#### Document excerpt
Re: [invisibleXML/ixml] Dynamic naming / name from the input data (Issue #168)

I'm finding it a little hard to follow Steven's comments here, given
that either his mail user agent seems not to distinguish in any visible
way between quoted material and new material, or some process in the
middle (maybe Github?) is stripping the distinction out.  Github's
refusal to allow post-hoc editing of email comments on an issue also
doesn't help.  In case Github is the culprit, I am sending this mail to
public-ixml as well as to the reply address on Steven's mail.

Steven Pemberton <> writes:

> On Tuesday 13 December 2022 17:39:02 (+01:00), C. M. Sperberg-McQueen wrote:
>> Issue 13 suggests allowing different nonterminals to be serialized
>> with the same element or attribute name, in a way that allows the
>> expected name to be determined by inspection of the grammar.
> Yes, issue 13 addresses the problem of naming in the serialisation
> being bound to the input syntax.

I'm not quite sure what "bound to the input syntax" means.  Or rather, I
guess it must mean that the names used in the serialization can be found
by inspecting the ixml grammar without reference to the input (although
my internal parser for English doesn't quite see how that meaning
emerges from those words).  So, so far we seem to be in agreement on the
subject of issue #13.

> Issue 13 is about recognising that the input syntax is different, but
> the output serialisation is the same. It is only about static
> renaming.

>> Experience with ixml grammars for parsing XML suggests it may be
>> helpful to contemplate allowing elements and attributes to carry
>> names given in (or more generally derived from) the input stream.

> Dynamic renaming is a whole other kettle of fish,

Good.  We are in agreement again:  issue #168 and issue #13 are usefully

> and once you add variables, you open a whole can of worms.

I'm not sure anyone has suggested variables, but I agree that adding
them has great potential for worminess.

> Just suggesting it puts us on the slippery slope already, and should
> be approached with care. The end of the slope is Turing-completeness,
> and is reached very quickly.

I'm glad to see you agree.

> But for people interested, take a look at Affix Grammars, which
> address the issue.
> in particular the section
> headed Types.

Thank you for the pointer.

Since it may not be obvious to all readers how VW grammars would be used
to implement dynamic naming, perhaps it would be helpful to have a
worked example showing how two-level grammars could make this work.  I
append one to this mail.
########
Exercise aim:
According to the email on dynamic naming in ixml, which kind of grammars does Steven Pemberton suggest that interested people take a look at?
#### Data below
Computed values

When In on the Pb site (InPb) in rock-salt PbSe (Fm$\bar{3}$m, No. 225) (1-in-16 replacement) is calculated with PBEsol, the lattice parameter a is 6.092 angstrom, the avg. dopant–NN distance (6 neighbors) is 2.983 angstrom and the relative change in mean atomic volume is -0.799 %. We ran r2SCAN on O substituting for N (site 2 of 3) in Hf3CN2 (P2/m) (1 in 8) and found that its lattice parameter a is 5.578 angstrom, its b-axis lattice constant is 3.226 angstrom, its lattice constant c is 7.877 angstrom, its avg. dopant–NN distance (6 neighbors) is 2.337 angstrom and its relative change in mean atomic volume is 0.076 %. We ran PBE on ZnCdS$_{2}$ (P3m1, No. 156) and found that its lattice parameter a is 4.011 angstrom and its lattice constant c is 6.635 angstrom. When B1 PbTe is calculated with r2SCAN, the lattice parameter a is 6.535 angstrom. Measurements on it find a = 6.462 Å (rocksalt, 300 K). When GeCu$_{2}$O$_{4}$ (I$\bar{4}$2m, No. 121) is calculated with PBE, the lattice parameter a is 5.292 angstrom, the lattice constant c is 6.191 angstrom, the mass density is 5.052 g/cc, the mean nearest-neighbour (NN) spacing is 1.853 angstrom and the shortest nearest-neighbor distance is 1.802 angstrom. When Co$_{2}$LaGe$_{2}$ (I4/mmm, No. 139) is calculated with r2SCAN, the lattice parameter a is 4.026 angstrom, the lattice constant c is 10.49 angstrom, the mass density is 7.854 g/cc, the mean nearest-neighbour (NN) spacing is 2.506 angstrom and the shortest nearest-neighbor distance is 2.336 angstrom. When Co2LaGe2 (I4/mmm) is measured, a = 4.11, c = 10.26 Å (powder X-ray diffraction). When N on the C site (NC) (6-fold site) in Sc$_{4}$C$_{3}$ (R$\bar{3}$m, No. 166) (with 16.7% nitrogen) is calculated with LDA, the lattice parameter a is 3.667 angstrom, the lattice constant c is 27.01 angstrom, the avg. dopant–NN distance (6 neighbors) is 2.349 angstrom and the relative change in mean atomic volume is -1.697 %. We ran PBE on W substituting for Ta in VTaC2 (R-3m) (1 in 7) and found that its lattice parameter a is 3.074 angstrom, its lattice constant c is 14.85 angstrom, its avg. dopant–NN distance (6 neighbors) is 2.191 angstrom and its relative change in mean atomic volume is -0.499 %. We ran PBEsol on a film with its surfaces parallel to the (110) planes of AgCl (roughly 10 angstroms thick) and found that its lattice parameter a is 3.853 angstrom, its b-axis lattice constant is 5.449 angstrom, its mean nearest-neighbour (NN) spacing is 2.656 angstrom and its thickness t measured between outermost atomic centres is 7.740 angstrom. When SnGe$_{2}$Te$_{3}$ (Cm, No. 8) is calculated with PBEsol, the lattice parameter a is 14.14 angstrom, the b-axis lattice constant is 4.247 angstrom, the lattice constant c is 6.082 angstrom, the mass density is 6.468 g/cc, the mean nearest-neighbour (NN) spacing is 2.871 angstrom and the angle between the a and c axes of the conventional cell is 114.6 °. We ran LDA on Ge (Ia$\bar{3}$, No. 206) and found that its lattice parameter a is 6.883 angstrom, its mass density is 5.918 g/cc, its mean nearest-neighbour (NN) spacing is 2.433 angstrom and its minimum interatomic distance excluding H atoms is 2.433 angstrom. Measurements on it find a = 6.932 Å and a density of 5846 kg/m³ (δ, cubic, metastable, decompressed from high pressure). When YCu2Er (Fm-3m) is calculated with PBEsol, the lattice parameter a is 6.824 angstrom, the mass density is 8.011 g/cc, the mean nearest-neighbour (NN) spacing is 2.955 angstrom and the shortest nearest-neighbor distance is 2.955 angstrom.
########
Exercise response:
Affix Grammars.